The basics first: rain dominated Wednesday, reducing the final to 24 overs a side. Had the match been abandoned, ladder-leaders Tasmania would have been champions. Instead, a completed toss four hours earlier meant play could start at 6.15pm, and NSW grabbed their lifeline.

Bowling first on a tacky pitch, the visitors ripped through the top order. Ben Dwarshuis and Sean Abbott shared the new ball and, helped by thick cloud and a hint of swing, left the hosts 25 for 5. Skipper Jordan Silk’s run-out – a mix-up under pressure – summed up the Tigers’ mood.

Tasmania eventually crawled to 118 for 9. Short boundaries always promised a chaseable total, yet nobody in the NSW camp pretended it was straightforward. At 73 for 5 the game was alive. Then captain Kurtis Patterson settled matters, finishing 52 not out from 57 deliveries. He was the only batter truly at ease, guiding his side home with seven balls to spare.

“I don’t think it’s quite sunk in yet to be honest. We were about 10 minutes more rain away from not even getting on the field,” Patterson said. “It’s wild how the day panned out.”

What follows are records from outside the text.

Computed values

Crystal, Symmetry, Case, Method, Result, measured
Ca2SiO4, P-3m1, (11-20) surface, r²SCAN, specific surface energy 1.1 J/m^2, -
hexagonal samarium phosphate, No. 180, -, r²SCAN+rVV10, K_0 110 GPa, SmPO4 (P21/c): bulk modulus 127 GPa (polycrystal)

{"formula": "C2GeSi", "sg": "P4/mmm, #123", "xc": "RPBE", "remark": "doubtful", "energy of mixing from GeC and SiC in the Fm-3m structure [meV/atom]": 71.01}
{"formula": "C4Ge3Si", "sg": "Pm-3m, #221", "xc": "MACE-MPA-0 (machine-learned potential)", "remark": "doubtful: the cell and its end members may not have kept one structure", "energy of mixing from GeC and SiC in the Fm-3m structure [meV/atom]": 35.89}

Simulation summary

La3NiAl3Ge2 [P-62m]
functional: MACE-MPA-0 (machine-learned potential)
remark: without LO-TO splitting
top zone-centre optical mode: 240 1/cm

LiLuO2 [I41/amd], under biaxial strain of +1.5% in the (110) plane
functional: r²SCANh
theoretical Eg: 5.4 eV

C4H7BrINS2 [Cc], at 3 GPa
functional: rVV10
atomic volume: 12 Å3/atom
measured: C4H7BrINS2 (Cc) at ambient pressure: volume = 14.56 Å³/atom (293 K, diffraction)

Ir8Ni3 [C2/m]
functional: SOGGA11
electronic density of states near the Fermi level (within about 0.4 eV): 1.264 states/eV per atom

HgGeTe [P3m1]
functional: rVV10
remark: without LO-TO splitting
top zone-centre optical mode: 151 1/cm

ScAgHfSe4 [Imma]
functional: vdW-DF-cx
remark: doubtful: it includes the strain energy of another functional's geometry
E_f: -1.2 eV/atom

KAgC2N2 [R-3m]
functional: PET-MAD-S 1.6 (machine-learned potential)
C11: 11.33 GPa
C12: 6.55 GPa
C13: 14.24 GPa
C33: 74.20 GPa
C44: -0.68 GPa

NbW4PtAl2 [Pm]
functional: HSEsol+SOC
electronic density of states near the Fermi level (within about 0.2 eV): 0.419 states/eV per atom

He laughed about the down-time in the dressing room: “The people who were allowed a phone in there [the dressing rooms] were looking at that radar like you wouldn’t believe and trying to move the clouds with their hands. You get lucky sometimes.”

Dwarshuis (3 for 17) and Abbott (3 for 25) not only set up the win but added calm heads that the group leaned on. Patterson knows their value: “They’ve got so much finals experience in white-ball cricket with both NSW and the Sixers. They’re guys I can give the first over to and they’re guys I can give the 50th and everything in between and use them as my strike weapons, too. All three phases, they tick all those boxes.”

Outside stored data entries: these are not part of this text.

{"formula": "CrMn2Ru", "sg": "Fm-3m", "case": "on the lattice of CrMn2Ni", "xc": "WC", "remark": "doubtful: a control may not isolate what it is meant to, or may not be quite as described", "net magnetic moment [μB/atom]": 1.0}
{"formula": "Mn3SnAs", "sg": "P-4m2", "xc": "r2SCAN meta-GGA", "remark": "doubtful: the cell is unstable against strain in DFT", "bulk modulus [GPa]": 57}
{"formula": "SrCuTeF", "sg": "P4/nmm", "xc": "DFT (PBEsol)", "volume [Å³/atom]": 20}
{"formula": "VMoGe4", "sg": "C2/m", "xc": "PET-OMat-S (machine-learned potential)", "elastic Debye temperature [K]": 498.0}
{"formula": "W3Mo", "sg": "Cmmm", "xc": "DFT (PBEsol)", "volume [Å³/atom]": 16}
{"formula": "YCuSi", "sg": "Cmcm", "xc": "r2SCAN meta-GGA", "theoretical band gap [eV]": 0.0}
{"formula": "In3GaAsN2Sb", "sg": "Cm", "xc": "r2SCAN meta-GGA", "volume [Å³/atom]": 21}
{"formula": "1T-GeI2", "case": "+1.5% equibiaxial strain in (0001)", "xc": "r2SCAN+rVV10", "lowest optical phonon at the zone centre (negative if imaginary) [cm⁻¹]": 49.49}
{"formula": "Pt5AlP", "sg": "P4/mmm", "xc": "DFT (PBEsol)", "phonon-limited resistivity at 300 K [μΩ cm]": 20}
{"formula": "Au5In", "sg": "R32", "xc": "HSE06 hybrid DFT", "theoretical band gap [eV]": 0.0}
{"formula": "Na2AlGaSe4", "sg": "I-4", "xc": "DFT-LDA", "theoretical band gap [eV]": 2.0}
{"formula": "Zr3AuZn2", "sg": "P4mm", "xc": "DFT-LDA", "density of states within about 0.2 eV of the Fermi level [states/eV per atom]": 0.497}
{"formula": "CsLiGeF6", "sg": "P312", "xc": "r2SCAN+rVV10", "volume [Å³/atom]": 16}
{"formula": "L12 Ni3Co", "xc": "OFR2", "net magnetic moment [μB/atom]": 0.9, "experiment": "Co0.25Ni0.75 (alloy, Fm-3m): saturation moment per atom 0.89 μB"}
{"formula": "SrZn2Ga3", "sg": "P6/mmm", "xc": "vdW-DF3-opt1", "volume [Å³/atom]": 19}
{"formula": "Al2NP", "sg": "P-4m2", "xc": "DFT-LDA", "bulk modulus [GPa]": 130}
{"formula": "CaRu2GeAs", "sg": "I4mm", "xc": "HISS", "lowest optical phonon at the zone centre (negative if imaginary) [cm⁻¹]": 155.4}
{"formula": "IrB", "sg": "P6_3/mmc", "xc": "MS-PBEl", "volume [Å³/atom]": 10}
{"formula": "Ti2N2O", "sg": "I4/mmm", "xc": "DFT (PBEsol)", "formation energy [eV/atom]": -2.0}
{"formula": "In2GaN3", "sg": "P-3m1", "case": "uniaxial strain ε = +0.75% along [0001]", "xc": "r2SCAN meta-GGA", "mean transverse strain [%]": -0.143}
{"formula": "CoCu8", "sg": "I4/mmm", "case": "using the CoNi8 cell parameters", "xc": "EAM (force field)", "remark": "without LO-TO splitting", "highest zone-center phonon frequency [cm-1]": 282}
{"formula": "Y2Ni2Sn", "sg": "Immm", "xc": "DFT (PBEsol)", "formation energy [eV/atom]": -0.6}
{"formula": "ScAl4Sb4P", "sg": "I-4", "xc": "HISS", "theoretical band gap [eV]": 2.1}
{"formula": "BeZnS2", "sg": "P-4m2", "xc": "HSE06 hybrid DFT", "theoretical smallest direct gap [eV]": 4.212}
{"formula": "Cr5S4", "sg": "I4/m", "xc": "PET-OMat-S (machine-learned potential)", "remark": "not the ground state", "formation energy [eV/atom]": -0.4}
{"formula": "Hg3Al3S3I2Br", "sg": "P31m", "xc": "HSE06 hybrid DFT", "theoretical band gap [eV]": 1.8}
{"formula": "Ta3Ru2In3", "sg": "P-62m", "xc": "r2SCAN meta-GGA", "volume [Å³/atom]": 18}
{"formula": "BaO3", "sg": "Aea2", "xc": "r2SCAN+D3(BJ)", "remark": "without LO-TO splitting", "highest zone-center phonon frequency [cm-1]": 920}
{"formula": "Ca4TaSbN6", "sg": "C2", "xc": "PET-OMat-S+D3(BJ) (machine-learned potential)", "transverse speed of sound in a polycrystal [km/s]": 3.113, "elastic Debye temperature [K]": 415.3}
{"formula": "TiW3CN3", "sg": "P-6m2", "xc": "PET-OMAD-S (machine-learned potential)", "lowest optical phonon at the zone centre (negative if imaginary) [cm⁻¹]": 171.3}
{"formula": "Ti2AlC", "sg": "R3m", "xc": "r2SCAN+D3(BJ)", "theoretical band gap [eV]": 0.0, "experiment": "Ti2AlC (MAX phase, P63/mmc): band gap 0 eV (a metal, no gap)"}
{"formula": "CaCdCu4O6", "sg": "Pmm2", "case": "-1.5% equibiaxial strain in (100)", "xc": "HSE12s", "volume [Å³/atom]": 12}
{"formula": "Sn2S3Se", "sg": "Cm", "case": "biaxially strained by +2.4% in the (100) plane", "xc": "PBE+D3(BJ)", "distance from tin to the furthest atom in its first coordination sphere [Å]": 2.731, "strain along the (100) plane normal [%]": -2.189}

{"compound": "Ba₈Sn₃GeP₈", "space_group": "P1, No. 1", "method": "PBEsol", "enthalpy of mixing ΔH_mix from the P21/c end members Ba₂GeP₂ and Ba₂SnP₂ [meV per atom]": 4.422}
{"compound": "Ba₄SnGeP₄", "space_group": "P2₁, No. 4", "method": "rMS-RPBEl", "remark": "doubtful: it includes the strain energy of another functional's geometry", "enthalpy of mixing ΔH_mix from the P21/c end members Ba₂GeP₂ and Ba₂SnP₂ [meV per atom]": 6.866}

First-principles data

Crystal	Symmetry	Method	Result
orthorhombic BiRh₃La	Imma	r2SCAN	number of electrons in occupied 6s states per Bi atom 1.6; occupied Bi 6s band center relative to the Fermi level -11.87 eV; number of electrons in occupied 6p states per Bi atom 3.2; occupied Bi 6p band center relative to the Fermi level -3.85 eV
Bi4CdS7	Cm	HSE06	computed direct band gap 1.74 eV; computed fundamental gap including spin–orbit effects 0.91 eV; computed spin-orbit-corrected direct band-gap energy 0.95 eV
monoclinic Ag₂BrClF	C2/m	r2SCAN+rVV10	cell volume per atom 21.4 Å³ per atom
cubic AlPtFe₂	F4̄3m	r2SCAN	magnitude of the Pt spin magnetic moment with spin-orbit coupling 0.26 Bohr magnetons; net spin moment μ_S from a spin-orbit calculation 5.36 μB per formula unit
SrMgTe2	R-3m	r2SCAN+rVV10	number of electrons in occupied 5s states per Te atom 1.9; barycentre of the filled part of the Te 5s band referenced to the valence band edge E_v -10.21 eV; number of electrons in occupied 5p states per Te atom 5.4; barycentre of the filled part of the Te 5p band referenced to the valence band edge E_v -1.77 eV
GdNiSi2	Cmcm	r2SCAN	second-order elastic constant C44 94.9 GPa; second-order elastic constant C55 71.7 GPa; second-order elastic constant C66 84.9 GPa
monoclinic CsCrP₂O₈	C2/m	r2SCAN	Curie temperature (Tc) 165 K; mean-field critical temperature 325 K; Curie–Weiss temperature 325 K; spin wave (SW) bandwidth W_SW 253 meV
triclinic AcNaP₂S₆	P1̄	r2SCAN	number of electrons in occupied 6d states per Ac atom 1.7; number of electrons in occupied 5f states per Ac atom 0.4; barycentre of the filled part of the Ac 5f band referenced to the valence band edge E_v -1.91 eV; number of electrons in occupied 3p states per P atom 2.9; number of electrons in occupied 3p states per S atom 4.6; barycentre of the filled part of the S 3p band referenced to the valence band edge E_v -1.97 eV
ZrTi2Ni2	P4/mbm	r2SCAN	absolute value of the nuclear quadrupole coupling constant of titanium 11.1 MHz; position of the highest-frequency peak in the titanium NQR spectrum 2.16 MHz; V_zz(Ni) -3.12 ×10²¹ V/m²; asymmetry parameter of the electric field gradient at Ni 0.76; absolute value of the nuclear quadrupole coupling constant of nickel 12.2 MHz; position of the highest-frequency peak in the nickel NQR spectrum 6.67 MHz
monoclinic FeMg₅O₆	C2/m	r2SCAN+U	electron DOS mass m_de 11 m_0; effective DOS N_c (T = 300 K) 8.9e+20 cm⁻³; energy difference from the first conduction band to the next with the same spin 0.06 eV; m_h* 43 m_0; hole DOS mass m_dh 21 m_0; effective density of states in the valence band at 300 K 2.5e+21 cm⁻³
orthorhombic Al₉Pd₂La₃	Immm	r2SCAN	G-modulus 51.7 GPa; elastic modulus (E) 128 GPa; Poisson coefficient 0.23; density 5.07 g cm⁻³; bulk modulus 77.5 GPa; universal anisotropy index A^U 0.77
trigonal NpCdBiO₆	P3̄1c	r2SCAN	hole eff. mass (ab plane) 3.1 m_0; c-axis hole mass m_h,c 0.95 m_0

Calculated properties

compound & symmetry & system & method & remark & result \\
\hline
chalcopyrite AgGaSe₂ & - & (110) surface, 8.4 Å thick & DFT (r2SCAN) & doubtful: it includes the strain energy of another functional's geometry & E_surf 0.34 J m-2 \\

He added: “They’re both magnificent movers in the field and they both offer a bit with the bat. They actually help the balance of our team in a lot of other ways, too, and allow us to be flexible with line-ups and different things like that.” Dwarshuis underlined that point, clearing long-off for six just when the chase began to tighten.

Personal form

Patterson’s half-century completed a prolific tournament: 565 runs at an average north of 113, plus three hundreds. Added to an unbeaten 173 in the Sheffield Shield last month, the left-hander is back in national discussion, though he insists that talk stays in the background.

“I’ve absolutely got a desire to get back and play cricket for Australia and probably for different reasons to be honest,” he explained. “When I was a kid, you do it because it’s what every kid wants and you want that baggy green. Now, that environment looks like such a fun place to play cricket. It looks like a place where I think I’d learn a lot and get better.

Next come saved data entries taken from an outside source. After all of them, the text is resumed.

First-principles data

Within HISS, ScSeO in Cmce (remark: doubtful) is found to have a calculated band-gap energy of 0.76 eV.
W2Se3Te in P3m1 (-3% (0001) biaxial strain) was studied in M06-SX, where its calculated band-gap energy equals 1.57 eV.
Within evGW0@PBEsol, BaS in R3m is found to have a calculated band-gap energy of 3.60 eV. When BaS (NaCl type, Fm-3m) is measured, the band gap is 3.81 eV (single crystal, 2 K, indirect, X conduction band to Gamma valence band).
rock-salt CdS in Fm-3m (+0.5% uniaxial strain along [110]) was studied in PBEsol+D3(BJ)+SOC (remark: doubtful: the gap is so narrow that the bands may be crossed or inverted), where its calculated band-gap energy equals 0.08 eV. When unstrained CdS (phase not stated) is measured, the band gap is 2.42 eV (direct, bulk).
r2SCAN meta-GGA gives CdAl3SiP5 (No. 4) an electronic dielectric permittivity εel (r2SCAN meta-GGA) of 8.17.
r²SCAN+D4 predicts that Sc2Se3 (R-3m) has a shear modulus μ of 21 GPa and an elastic modulus (E) of 51 GPa.
r2SCAN meta-GGA gives the (112) Pt4Au3In surface (No. 123) an electron work function of 5.24 eV.
r2SCAN meta-GGA predicts that BaPtZn (No. 194) has a theoretical band gap of 0.00 eV.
Computed values

Formula  Symmetry  System  Theory  Remark  Result
cubic HfRuCoSi  F-43m, No. 216  -  GGA-PBEsol  -  lowest optical-branch frequency at the BZ center (negative for an imaginary mode) 197.8 cm^-1
trigonal NaAlTe2  P-3m1, No. 164  -  GGA-PBEsol  -  Debye temperature from elastic wave velocities 234.2 K
tetragonal Cu2ZnBr4  P-42m, No. 111  -  PET-OMAD-S (machine-learned potential)  -  Hill shear modulus 11.78 GPa; Young's modulus (Voigt–Reuss–Hill average) 30.95 GPa; elastic stiffness constant C11 36.71 GPa; elastic stiffness constant C12 21.39 GPa; elastic stiffness constant C13 24.05 GPa; elastic stiffness constant C33 36.77 GPa
triclinic As2OSeS  P1, No. 1  -2.4% (010) biaxial strain, out-of-plane dimension fixed  TASK  -  theoretical bandgap energy 1.24 eV
tetragonal Ti5Ir  P4/mmm, No. 123  -  PET-OMat-S (machine-learned potential)  -  lowest optical-branch frequency at the BZ center (negative for an imaginary mode) 98.46 cm^-1
hexagonal Ca3NSb  P63/mmc, No. 194  -  GGA-PBEsol  -  conduction-band effective mass 0.43 mₑ
monoclinic SnPbGe3Si3  Pm, No. 6  +2% (001) biaxial strain  PET-OMAD-S (machine-learned potential)  without LO-TO splitting  top zone-centre optical mode 366 cm^-1
tetragonal Na2CdSbH  P4/mmm, No. 123  -  SCAN  -  theoretical bandgap energy 0.00 eV
rhombohedral ScV3O6  R3, No. 146  -  SOGGA  -  mean density of states in a window of roughly ±0.2 eV centred on EF 0.650 states/eV per atom; spin polarization P close to the Fermi level 94.77 %; max. atomic spin moment ms 1.862 μ_B
tetragonal Be4CdTe5  I-4m2, No. 119  -1.6% uniaxial deformation along [001]  PET-OMat-S (machine-learned potential)  without LO-TO splitting  top zone-centre optical mode 506 cm^-1
BeO  P42/mnm  -1.2% biaxial strain in the (001) plane  PBEsol on HSE06 bands + spin-orbit coupling  -  mean mobility of electrons over crystal directions at room temperature 439.3 cm²/Vs; average electron mobility in the strained plane at room temperature 407.2 cm²/Vs; μe at room temperature (⊥ strained plane) 503.6 cm²/Vs
TaSi  Pnma  -0.5% uniaxial strain along [001]  r²SCAN  without LO-TO splitting  top zone-centre optical mode 449 cm^-1
rhombohedral Ba2Ag  R-3m, No. 166  -  PET-OMAD-S (machine-learned potential)  -  formation energy from the elements -0.05 eV/atom
hexagonal Y2CN2O2  P63/mmc, No. 194  +0.75% uniaxial deformation along [0001]  r²SCAN  -  static dielectric constant 11.1
orthorhombic Ca2RuIrGaSi  Pmm2, No. 25  -  r²SCAN  without LO-TO splitting  top zone-centre optical mode 358 cm^-1
rhombohedral strontium hafnate  R-3c, No. 167  -  r²SCAN  -  V/N 13.6 A^3/atom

Calculated properties

Formula; Space group; Case; Method; Remark; Result
Al6C3N2; R-3m; Nb substituting for Al (next to 1 N), 1 in 24; LDA; doubtful: the moment doesn't fit the electron count, so bands are partly filled on this k-mesh; calculated highest occupied to lowest unoccupied eigenvalue gap 0.000 eV
WSTe; Pmma; ultrathin sheet, N = 3 layers; HSE06+D3; -; "average nearest-neighbor distance ⟨dNN⟩ 2.491 Å; thickness between the outermost atoms 17.38 Å; average spacing between adjacent layers 6.838 Å"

“You obviously want to test yourself against the best around the world. That desire is there but to be honest with you, it sits in the back of the mind once you’re in season. It’s one game after the other in different formats so there’s not a lot of time to spend thinking about Australian stuff.”

Tasmanian reflection

For Silk’s men, the defeat stung. They had started the campaign with five straight wins and earned hosting rights, only to stumble at the final hurdle. “It’s pretty raw,” the captain admitted before heading to address his players. Their bowlers fought gamely – Gabe Bell removing Daniel Hughes early and Lawrence Neil-Smith producing a hostile burst – but the damage had been done with the bat.

Analysis

The match reinforced two familiar truths about late-season domestic finals: weather can dictate terms, and white-ball experience often trumps raw form. NSW’s decision to recall Abbott and Dwarshuis after the T20 World Cup proved decisive, their new-ball spell effectively reducing the contest to a low-pressure chase. Tasmania, so dominant earlier, lacked the pragmatic calm required on a shortened night.

Yet there is little between the sides. Silk’s young top order – Tim Ward and Charlie Wakim in particular – will view this as a lesson in tempo during reduced-overs cricket, where pushing to 140 rather than 118 can be decisive.

As for NSW, the trophy returns to Sydney for the first time in four seasons. The players celebrated modestly, aware they were “about 10 minutes” from not playing at all. Imperfect cricket on an imperfect day – but silverware all the same.